◆ Your task
Using the passage on teaching bookmaking in schools, decide whether each statement below agrees with it. For each one, reply yes or no and quote the exact words that settle the matter.
1. The author leaves it to the school to supply the materials.
2. Multicultural Books to Make and Share contains 16 book projects.
3. The author spends more teaching time with teachers than with kids.
╭─ Source extract
Also, I'll put in a plug for the book I wrote, Multicultural Books to
Make and Share, which is published by Scholastic Professional Books and
has 16 book projects and is geared for grades K-6. It's available on
Amazon.com and from Scholastic, 1-800-724-6527. I'm shipping off a new
manuscript today, Step-by-Step- 3-D Pop-Up Reports for American History,
which will be out next year, and working on one with book projects for
learning basic kindergarten concepts.
        I teach mostly grades K-6, but have also worked with older grades. I
probably do 2/3 of my teaching with kids and 1/3 with teachers. I just
do the bookmaking with the kids and the teachers work with them later on
content. I show them a few examples of ways I've used the book form to
get them thinking. I have a pretty extensive collection of samples I
have made that use books for specific subjects, solar system, penguins,
insects, explorer's time line, etc. and teachers and students find them
very helpful.
        I work with up to 50 kids at a time. I prefer 30 minutes for K-1 or 2,
although I've done longer sessions, and 40-50 minutes for the older
grades. With 25 kids or less I sometimes do longer sessions, up to 1 1/2
or 2 hours, but 50 is too many kids to keep focused beyond the 50 minute
time period. I bring all the materials precut to size and the tools. I
work in a tight time frame and I don't trust the school to get exactly
the materials I want. I'm posting separately information about the tools
and materials. I do mostly folded books. I've done sewing with about 35
kids tops, but I prefer smaller groups. Most schools want to get the
largest number of kids seen within a day so they prefer the larger
classes and shorter time periods which doesn't allow time for sewing.
I'm constantly finetuning my directions and have been surprised to find
how much I enjoy the process. I do a lot of accordion books and use one
sheet of paper folded into four as my base. For longer books we attach
sections and make 8 or 12.
        I started teaching as a way to take the burden off trying to make money
from my artwork and it has blossomed into a whole career. The kids and
the teachers love it and I am always getting positive feedback. It is
great to feel I'm making a difference.
╰─
╭─ Records provided
Relaxed structures from a DFT study of O3 adsorbed on diamond(100)-(2×1), with one H on each dimer atom

They can include metastable forms and reference structures, such as a clean host or a free molecule. Learned potentials proposed many of the starting structures, and made any amorphous part.

A slab (C128H32O3), relaxed in r2SCAN+rVV10 with the first 64 atoms held:
163
Lattice="10.0616 0 0 0 10.0616 0 0 0 25" pbc="T T F"
H 0 0.053 5.001
H 2.515 0.054 5
H 5.031 0.055 5
H 7.546 0.054 5
H 0 2.539 5.028
H 2.516 2.54 5.028
H 5.031 2.541 5.029
H 7.546 2.54 5.028
H 0 5.085 5
H 2.516 5.085 5
H 5.031 5.085 5.001
H 7.546 5.085 5
H 0 7.57 5.028
H 2.517 7.57 5.029
H 5.031 7.57 5.028
H 7.545 7.57 5.029
C 0 0.473 6.012
C 2.515 0.473 6.011
C 5.031 0.474 6.012
C 7.546 0.473 6.011
C 0 2.096 6.029
C 2.515 2.097 6.029
C 5.031 2.097 6.03
C 7.546 2.097 6.029
C 0 5.504 6.012
C 2.515 5.504 6.012
C 5.031 5.504 6.012
C 7.546 5.504 6.012
C 0 7.127 6.03
C 2.516 7.127 6.03
C 5.031 7.127 6.029
C 7.546 7.127 6.03
C 1.258 0.11 6.818
C 3.773 0.11 6.818
C 6.288 0.11 6.818
C 8.804 0.11 6.818
C 1.258 2.446 6.843
C 3.773 2.446 6.844
C 6.289 2.446 6.844
C 8.804 2.446 6.843
C 1.258 5.141 6.818
C 3.773 5.141 6.819
C 6.288 5.141 6.819
C 8.804 5.141 6.818
C 1.258 7.477 6.843
C 3.774 7.477 6.843
C 6.288 7.477 6.843
C 8.804 7.477 6.843
C 1.258 3.808 7.638
C 3.773 3.808 7.638
C 6.289 3.808 7.638
C 8.804 3.808 7.638
C 1.258 8.839 7.638
C 3.773 8.839 7.638
C 6.288 8.839 7.638
C 8.804 8.839 7.638
C 1.258 1.258 7.823
C 3.773 1.258 7.823
C 6.288 1.258 7.823
C 8.804 1.258 7.823
C 1.258 6.289 7.823
C 3.773 6.289 7.824
C 6.288 6.289 7.824
C 8.804 6.289 7.823
C 0 3.808 8.563
C 2.515 3.808 8.563
C 5.031 3.808 8.563
C 7.546 3.807 8.563
C 0 8.839 8.563
C 2.515 8.839 8.564
C 5.031 8.839 8.563
C 7.546 8.839 8.563
C 0 1.26 8.674
C 2.515 1.26 8.675
C 5.03 1.26 8.675
C 7.546 1.26 8.674
C 0 6.289 8.674
C 2.515 6.29 8.675
C 5.031 6.289 8.675
C 7.546 6.288 8.674
C 0 2.555 9.456
C 2.515 2.555 9.457
C 5.031 2.555 9.456
C 7.546 2.555 9.456
C 0.001 7.587 9.455
C 2.515 7.587 9.456
C 5.03 7.588 9.456
C 7.546 7.588 9.455
C 0 0.009 9.568
C 2.515 0.009 9.569
C 5.03 0.009 9.568
C 7.546 0.009 9.568
C 0 5.038 9.568
C 2.515 5.038 9.569
C 5.031 5.038 9.569
C 7.546 5.038 9.569
C 1.258 2.557 10.308
C 3.773 2.557 10.308
C 6.288 2.557 10.307
C 8.804 2.557 10.307
C 1.258 7.587 10.307
C 3.773 7.587 10.307
C 6.289 7.585 10.304
C 8.804 7.585 10.304
C 1.258 0.009 10.494
C 3.773 0.009 10.494
C 6.288 0.009 10.492
C 8.804 0.009 10.492
C 1.258 5.039 10.494
C 3.773 5.039 10.495
C 6.289 5.038 10.494
C 8.804 5.038 10.494
C 1.257 1.371 11.289
C 3.773 1.371 11.289
C 6.289 1.371 11.288
C 8.803 1.371 11.288
C 1.257 3.705 11.313
C 3.773 3.705 11.313
C 6.289 3.705 11.313
C 8.804 3.705 11.312
C 1.257 6.402 11.288
C 3.773 6.402 11.288
C 6.289 6.401 11.288
C 8.804 6.401 11.287
C 1.257 8.738 11.312
C 3.774 8.739 11.312
C 6.289 8.74 11.309
C 8.804 8.74 11.308
C -0.001 1.719 12.103
C 2.515 1.72 12.103
C 5.032 1.719 12.104
C 7.546 1.718 12.105
C 0 3.342 12.12
C 2.515 3.343 12.119
C 5.031 3.342 12.12
C 7.546 3.341 12.12
C -0.001 6.754 12.101
C 2.515 6.753 12.102
C 5.032 6.754 12.101
C 7.546 6.755 12.101
C 2.515 8.375 12.118
C 5.033 8.376 12.116
C 7.546 8.377 12.108
C 10.06 8.376 12.116
H 2.515 1.28 13.104
H 5.037 1.278 13.104
H 7.546 1.274 13.103
H 10.056 1.278 13.104
H -0.001 3.761 13.13
H 2.515 3.762 13.13
H 5.032 3.761 13.13
H 7.546 3.76 13.13
H 2.515 6.313 13.104
H 5.033 6.316 13.104
H 7.546 6.32 13.105
H 10.06 6.316 13.104
H 2.515 8.794 13.128
H 5.046 8.797 13.126
H 7.548 8.819 13.11
H 10.047 8.797 13.126
O 6.412 9.596 15.017
O 8.589 9.551 15.032
O 7.489 9.178 15.571

A slab (C128H32O3), relaxed in r2SCAN+rVV10 with the first 64 atoms held:
163
Lattice="10.0616 0 0 0 10.0616 0 0 0 25" pbc="T T F"
H 0 0.053 5.001
H 2.515 0.054 5
H 5.031 0.055 5
H 7.546 0.054 5
H 0 2.539 5.028
H 2.516 2.54 5.028
H 5.031 2.541 5.029
H 7.546 2.54 5.028
H 0 5.085 5
H 2.516 5.085 5
H 5.031 5.085 5.001
H 7.546 5.085 5
H 0 7.57 5.028
H 2.517 7.57 5.029
H 5.031 7.57 5.028
H 7.545 7.57 5.029
C 0 0.473 6.012
C 2.515 0.473 6.011
C 5.031 0.474 6.012
C 7.546 0.473 6.011
C 0 2.096 6.029
C 2.515 2.097 6.029
C 5.031 2.097 6.03
C 7.546 2.097 6.029
C 0 5.504 6.012
C 2.515 5.504 6.012
C 5.031 5.504 6.012
C 7.546 5.504 6.012
C 0 7.127 6.03
C 2.516 7.127 6.03
C 5.031 7.127 6.029
C 7.546 7.127 6.03
C 1.258 0.11 6.818
C 3.773 0.11 6.818
C 6.288 0.11 6.818
C 8.804 0.11 6.818
C 1.258 2.446 6.843
C 3.773 2.446 6.844
C 6.289 2.446 6.844
C 8.804 2.446 6.843
C 1.258 5.141 6.818
C 3.773 5.141 6.819
C 6.288 5.141 6.819
C 8.804 5.141 6.818
C 1.258 7.477 6.843
C 3.774 7.477 6.843
C 6.288 7.477 6.843
C 8.804 7.477 6.843
C 1.258 3.808 7.638
C 3.773 3.808 7.638
C 6.289 3.808 7.638
C 8.804 3.808 7.638
C 1.258 8.839 7.638
C 3.773 8.839 7.638
C 6.288 8.839 7.638
C 8.804 8.839 7.638
C 1.258 1.258 7.823
C 3.773 1.258 7.823
C 6.288 1.258 7.823
C 8.804 1.258 7.823
C 1.258 6.289 7.823
C 3.773 6.289 7.824
C 6.288 6.289 7.824
C 8.804 6.289 7.823
C 0 3.808 8.563
C 2.515 3.808 8.564
C 5.031 3.808 8.563
C 7.546 3.808 8.563
C 0 8.839 8.563
C 2.515 8.839 8.563
C 5.03 8.839 8.563
C 7.546 8.839 8.563
C 0 1.259 8.674
C 2.515 1.26 8.675
C 5.031 1.259 8.674
C 7.546 1.258 8.674
C 0 6.291 8.675
C 2.515 6.292 8.675
C 5.031 6.291 8.675
C 7.546 6.291 8.675
C 0.001 2.556 9.455
C 2.515 2.556 9.456
C 5.03 2.556 9.456
C 7.546 2.557 9.455
C 0 7.586 9.456
C 2.515 7.586 9.456
C 5.031 7.586 9.456
C 7.546 7.586 9.456
C 0 0.008 9.569
C 2.515 0.008 9.569
C 5.031 0.008 9.569
C 7.546 0.008 9.569
C 0.001 5.039 9.568
C 2.515 5.039 9.569
C 5.03 5.039 9.569
C 7.546 5.039 9.568
C 1.257 2.557 10.307
C 3.773 2.557 10.307
C 6.288 2.554 10.304
C 8.804 2.554 10.304
C 1.258 7.589 10.308
C 3.773 7.589 10.308
C 6.288 7.588 10.308
C 8.804 7.588 10.307
C 1.258 0.009 10.494
C 3.773 0.009 10.494
C 6.288 0.008 10.494
C 8.804 0.008 10.494
C 1.258 5.039 10.494
C 3.773 5.039 10.495
C 6.289 5.039 10.494
C 8.804 5.039 10.493
C 1.257 1.371 11.289
C 3.774 1.371 11.289
C 6.289 1.371 11.288
C 8.803 1.371 11.288
C 1.257 3.707 11.312
C 3.773 3.707 11.313
C 6.288 3.707 11.309
C 8.804 3.707 11.309
C 1.258 6.402 11.289
C 3.773 6.402 11.289
C 6.288 6.402 11.288
C 8.804 6.402 11.288
C 1.258 8.737 11.312
C 3.773 8.737 11.312
C 6.289 8.737 11.312
C 8.804 8.737 11.312
C 2.515 1.722 12.102
C 5.032 1.722 12.102
C 7.546 1.723 12.101
C 10.06 1.722 12.102
C 2.515 3.344 12.119
C 5.032 3.343 12.117
C 7.546 3.341 12.108
C 10.06 3.343 12.117
C 0 6.752 12.102
C 2.515 6.752 12.102
C 5.031 6.751 12.102
C 7.546 6.751 12.102
C 0 8.374 12.119
C 2.515 8.375 12.119
C 5.031 8.374 12.119
C 7.546 8.374 12.119
H 2.515 1.283 13.104
H 5.036 1.289 13.107
H 7.546 1.302 13.109
H 10.056 1.289 13.107
H 2.515 3.762 13.129
H 5.043 3.761 13.129
H 7.546 3.76 13.119
H 10.05 3.76 13.128
H -0.001 6.31 13.104
H 2.515 6.311 13.104
H 5.032 6.31 13.104
H 7.546 6.309 13.104
H -0.001 8.794 13.129
H 2.515 8.794 13.13
H 5.032 8.794 13.13
H 7.546 8.795 13.129
O 6.46 3.031 15.158
O 8.638 3.017 15.153
O 7.553 3.506 15.624

A slab (C128H32O3), relaxed in r2SCAN+rVV10 with the first 64 atoms held:
163
Lattice="10.0616 0 0 0 10.0616 0 0 0 25" pbc="T T F"
H 0 0.053 5.001
H 2.515 0.054 5
H 5.031 0.055 5
H 7.546 0.054 5
H 0 2.539 5.028
H 2.516 2.54 5.028
H 5.031 2.541 5.029
H 7.546 2.54 5.028
H 0 5.085 5
H 2.516 5.085 5
H 5.031 5.085 5.001
H 7.546 5.085 5
H 0 7.57 5.028
H 2.517 7.57 5.029
H 5.031 7.57 5.028
H 7.545 7.57 5.029
C 0 0.473 6.012
C 2.515 0.473 6.011
C 5.031 0.474 6.012
C 7.546 0.473 6.011
C 0 2.096 6.029
C 2.515 2.097 6.029
C 5.031 2.097 6.03
C 7.546 2.097 6.029
C 0 5.504 6.012
C 2.515 5.504 6.012
C 5.031 5.504 6.012
C 7.546 5.504 6.012
C 0 7.127 6.03
C 2.516 7.127 6.03
C 5.031 7.127 6.029
C 7.546 7.127 6.03
C 1.258 0.11 6.818
C 3.773 0.11 6.818
C 6.288 0.11 6.818
C 8.804 0.11 6.818
C 1.258 2.446 6.843
C 3.773 2.446 6.844
C 6.289 2.446 6.844
C 8.804 2.446 6.843
C 1.258 5.141 6.818
C 3.773 5.141 6.819
C 6.288 5.141 6.819
C 8.804 5.141 6.818
C 1.258 7.477 6.843
C 3.774 7.477 6.843
C 6.288 7.477 6.843
C 8.804 7.477 6.843
C 1.258 3.808 7.638
C 3.773 3.808 7.638
C 6.289 3.808 7.638
C 8.804 3.808 7.638
C 1.258 8.839 7.638
C 3.773 8.839 7.638
C 6.288 8.839 7.638
C 8.804 8.839 7.638
C 1.258 1.258 7.823
C 3.773 1.258 7.823
C 6.288 1.258 7.823
C 8.804 1.258 7.823
C 1.258 6.289 7.823
C 3.773 6.289 7.824
C 6.288 6.289 7.824
C 8.804 6.289 7.823
C 0 3.808 8.563
C 2.515 3.808 8.563
C 5.031 3.808 8.563
C 7.546 3.808 8.563
C 0 8.839 8.563
C 2.515 8.839 8.563
C 5.031 8.839 8.563
C 7.546 8.839 8.563
C 0 1.261 8.674
C 2.515 1.261 8.675
C 5.031 1.261 8.675
C 7.546 1.26 8.675
C 0.001 6.289 8.674
C 2.515 6.289 8.675
C 5.03 6.29 8.675
C 7.546 6.29 8.675
C 0 2.555 9.456
C 2.515 2.555 9.456
C 5.031 2.555 9.456
C 7.546 2.555 9.456
C -0.001 7.588 9.456
C 2.516 7.588 9.456
C 5.031 7.587 9.456
C 7.546 7.587 9.456
C 0 0.009 9.568
C 2.516 0.009 9.568
C 5.031 0.009 9.568
C 7.546 0.009 9.568
C 0 5.038 9.569
C 2.515 5.038 9.569
C 5.031 5.038 9.569
C 7.546 5.038 9.569
C 1.258 2.557 10.308
C 3.773 2.558 10.307
C 6.288 2.558 10.308
C 8.804 2.557 10.307
C 1.258 7.583 10.305
C 3.773 7.586 10.305
C 6.288 7.588 10.307
C 8.804 7.586 10.305
C 1.258 0.009 10.493
C 3.773 0.009 10.493
C 6.288 0.009 10.494
C 8.804 0.009 10.493
C 1.258 5.038 10.494
C 3.773 5.038 10.494
C 6.288 5.039 10.494
C 8.804 5.038 10.494
C 1.258 1.371 11.289
C 3.773 1.371 11.288
C 6.288 1.371 11.289
C 8.804 1.371 11.288
C 1.258 3.705 11.313
C 3.773 3.705 11.313
C 6.288 3.706 11.313
C 8.804 3.705 11.313
C 1.258 6.4 11.288
C 3.773 6.401 11.288
C 6.288 6.402 11.288
C 8.804 6.401 11.288
C 1.258 8.742 11.313
C 3.773 8.739 11.31
C 6.288 8.738 11.312
C 8.804 8.739 11.31
C -0.001 1.719 12.103
C 2.516 1.72 12.103
C 5.03 1.72 12.103
C 7.546 1.72 12.103
C 0 3.342 12.12
C 2.516 3.342 12.12
C 5.031 3.343 12.12
C 7.546 3.343 12.12
C 0 6.753 12.101
C 2.515 6.753 12.101
C 5.03 6.753 12.102
C 7.547 6.753 12.102
C -0.001 8.375 12.11
C 2.516 8.375 12.111
C 5.03 8.375 12.118
C 7.547 8.375 12.118
H 2.521 1.279 13.103
H 5.028 1.279 13.104
H 7.549 1.279 13.104
H 10.057 1.278 13.104
H 0 3.761 13.13
H 2.515 3.761 13.13
H 5.03 3.762 13.13
H 7.547 3.762 13.13
H 0.001 6.322 13.106
H 2.514 6.322 13.107
H 5.029 6.314 13.104
H 7.548 6.314 13.104
H 0 8.792 13.126
H 2.519 8.791 13.126
H 5.024 8.795 13.128
H 7.552 8.795 13.128
O 2.455 9.429 15.149
O 0.277 9.331 15.151
O 1.336 10.048 15.208

A slab (C128H32O3), relaxed in r2SCAN+rVV10 with the first 64 atoms held:
163
Lattice="10.0616 0 0 0 10.0616 0 0 0 25" pbc="T T F"
H 0 0.053 5.001
H 2.515 0.054 5
H 5.031 0.055 5
H 7.546 0.054 5
H 0 2.539 5.028
H 2.516 2.54 5.028
H 5.031 2.541 5.029
H 7.546 2.54 5.028
H 0 5.085 5
H 2.516 5.085 5
H 5.031 5.085 5.001
H 7.546 5.085 5
H 0 7.57 5.028
H 2.517 7.57 5.029
H 5.031 7.57 5.028
H 7.545 7.57 5.029
C 0 0.473 6.012
C 2.515 0.473 6.011
C 5.031 0.474 6.012
C 7.546 0.473 6.011
C 0 2.096 6.029
C 2.515 2.097 6.029
C 5.031 2.097 6.03
C 7.546 2.097 6.029
C 0 5.504 6.012
C 2.515 5.504 6.012
C 5.031 5.504 6.012
C 7.546 5.504 6.012
C 0 7.127 6.03
C 2.516 7.127 6.03
C 5.031 7.127 6.029
C 7.546 7.127 6.03
C 1.258 0.11 6.818
C 3.773 0.11 6.818
C 6.288 0.11 6.818
C 8.804 0.11 6.818
C 1.258 2.446 6.843
C 3.773 2.446 6.844
C 6.289 2.446 6.844
C 8.804 2.446 6.843
C 1.258 5.141 6.818
C 3.773 5.141 6.819
C 6.288 5.141 6.819
C 8.804 5.141 6.818
C 1.258 7.477 6.843
C 3.774 7.477 6.843
C 6.288 7.477 6.843
C 8.804 7.477 6.843
C 1.258 3.808 7.638
C 3.773 3.808 7.638
C 6.289 3.808 7.638
C 8.804 3.808 7.638
C 1.258 8.839 7.638
C 3.773 8.839 7.638
C 6.288 8.839 7.638
C 8.804 8.839 7.638
C 1.258 1.258 7.823
C 3.773 1.258 7.823
C 6.288 1.258 7.823
C 8.804 1.258 7.823
C 1.258 6.289 7.823
C 3.773 6.289 7.824
C 6.288 6.289 7.824
C 8.804 6.289 7.823
C 0 3.808 8.563
C 2.515 3.808 8.564
C 5.031 3.808 8.563
C 7.546 3.808 8.563
C 0 8.841 8.563
C 2.515 8.84 8.563
C 5.031 8.841 8.563
C 7.546 8.841 8.563
C 0 1.261 8.674
C 2.515 1.261 8.675
C 5.03 1.261 8.675
C 7.546 1.261 8.674
C 0 6.292 8.675
C 2.515 6.292 8.675
C 5.03 6.292 8.675
C 7.546 6.292 8.675
C 0 2.556 9.456
C 2.515 2.556 9.456
C 5.031 2.556 9.456
C 7.546 2.556 9.456
C 0.001 7.586 9.456
C 2.515 7.586 9.456
C 5.03 7.586 9.456
C 7.546 7.585 9.456
C 0 0.009 9.569
C 2.515 0.009 9.569
C 5.031 0.009 9.569
C 7.546 0.009 9.569
C 0.001 5.039 9.568
C 2.515 5.039 9.568
C 5.03 5.039 9.568
C 7.546 5.039 9.568
C 1.258 2.558 10.308
C 3.773 2.558 10.308
C 6.289 2.558 10.307
C 8.804 2.558 10.307
C 1.257 7.59 10.307
C 3.773 7.589 10.307
C 6.288 7.592 10.305
C 8.804 7.592 10.305
C 1.258 0.009 10.494
C 3.773 0.009 10.495
C 6.289 0.01 10.494
C 8.804 0.01 10.494
C 1.258 5.04 10.494
C 3.773 5.04 10.494
C 6.289 5.04 10.493
C 8.804 5.04 10.493
C 1.258 1.372 11.289
C 3.773 1.372 11.289
C 6.289 1.372 11.289
C 8.804 1.372 11.289
C 1.258 3.707 11.312
C 3.773 3.707 11.312
C 6.289 3.707 11.312
C 8.804 3.707 11.312
C 1.258 6.401 11.288
C 3.773 6.401 11.288
C 6.288 6.401 11.286
C 8.805 6.4 11.286
C 1.257 8.738 11.313
C 3.774 8.738 11.313
C 6.289 8.737 11.311
C 8.804 8.737 11.311
C 0 1.723 12.103
C 2.515 1.722 12.102
C 5.031 1.722 12.103
C 7.546 1.723 12.103
C 0 3.346 12.119
C 2.515 3.345 12.119
C 5.031 3.346 12.119
C 7.546 3.347 12.12
C 2.515 6.752 12.102
C 5.032 6.752 12.1
C 7.546 6.75 12.094
C 10.061 6.752 12.099
C -0.001 8.373 12.119
C 2.515 8.374 12.119
C 5.032 8.373 12.119
C 7.546 8.372 12.117
H 0 1.282 13.104
H 2.515 1.282 13.104
H 5.031 1.282 13.104
H 7.546 1.283 13.105
H 2.515 3.764 13.129
H 5.033 3.767 13.129
H 7.547 3.77 13.129
H 10.059 3.767 13.129
H 2.515 6.312 13.103
H 5.041 6.313 13.102
H 7.546 6.293 13.089
H 10.051 6.313 13.101
H 2.515 8.792 13.13
H 5.035 8.786 13.132
H 7.546 8.79 13.128
H 10.058 8.785 13.132
O 6.502 6.723 15.14
O 8.677 6.659 15.134
O 7.609 7.309 15.397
╰─
◆ Exercise result
1. No: "I bring all the materials precut to size and the tools."
2. Yes: "has 16 book projects"
3. No: "I probably do 2/3 of my teaching with kids and 1/3 with teachers."